New York did invite Antoane Richardson (first base coach), Danny Barnes (strategy) and Rafael Fernandez (coaching assistant) to return to the club in 2026. Desi Druschel (assistant pitching coach) and José Rosado (bullpen coach) are also invited to return, but have been given permission to speak to other clubs.
This is likely only the first shake-up that Mets fans can expect to see this ofseason after a season as disappointing as this past one was.
The first domino has officially fallen.
I can see this kind of housecleaning if the Mets had finished under .500 — but let’s not kid ourselves, this is scapegoating the coaching staff for management’s failures.

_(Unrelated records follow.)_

Calculated results with some random noise added

Compound; Symmetry; System; Theory; Remark; Result
m-HfO2; -; (Nb_Hf + N_i) complex; approximate HSE06; "Nb_Hf–N_i(-3) can rearrange into a lower defect; Nb_Hf–N_i can rearrange into a lower defect; N_i(-3) can rearrange into a lower defect; the host may rearrange around N_i(-3); N_i can rearrange into a lower defect"; pairing energy ((Nb_Hf-N_i)³⁻ from Nb_Hf⁰ + N_i³⁻, energy cost of separating the pair) 0.27 eV
wurtzite GaN; P63mc; Mn on Ga's site next to P on N's site; approximate HSE06; -; pairing energy ((Mn_Ga-P_N)⁻ from Mn_Ga⁻ + P_N⁰, energy cost of separating the pair) 0.25 eV
ordered Hf0.5Zr0.5O2; Pc; (H_i + O_i) complex, an ordered alloy; approximate HSE06; -; pairing energy ((H_i-O_i)²⁺ from H_i⁺ + O_i⁺, energy cost of separating the pair) 0.2 eV
alpha-Al2O3; -; (Ge_Al + La_Al) complex; approximate HSE06; -; pairing energy (neutral pair from neutral constituents, energy cost of separating the pair) 0.14 eV
Ga2O3; C2/m; carbon hopping between interstitial positions, β-phase, net charge +4; approximate r2SCAN; -; migration barrier height along [0 1 0] 1.28 eV
baddeleyite (ZrO2); -; (F_O + Ti_Zr) complex; approximate HSE06; -; pairing energy ((F_O-Ti_Zr)⁺ from F_O⁺ + Ti_Zr⁰, energy cost of separating the pair) 0.15 eV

The front office built a roster with gaping flaws, didn’t address them when the cracks first showed, and then acted stunned when the avalanche hit. You can shuffle hitting coaches and third-base coaches all day, but that doesn’t erase the lack of pitching depth, the bullpen meltdowns, or the poor roster construction that left the team exposed when the injuries piled up.
Yes, the team underachieved, and yes, a 4.95 ERA in the last three months is ugly. But were Hefner and Chávez the ones who passed on real reinforcements at the deadline? Were they the ones who bet on fragile arms and streaky bats? Coaches make tweaks — they don’t set budgets, dictate strategy at the top, or decide to ride “math” until the wheels fall off.
This isn’t accountability; it’s convenient bloodletting. Until the Mets actually address the structural failures of the organization — starting with the people putting the roster together — changing out coaches is just window dressing.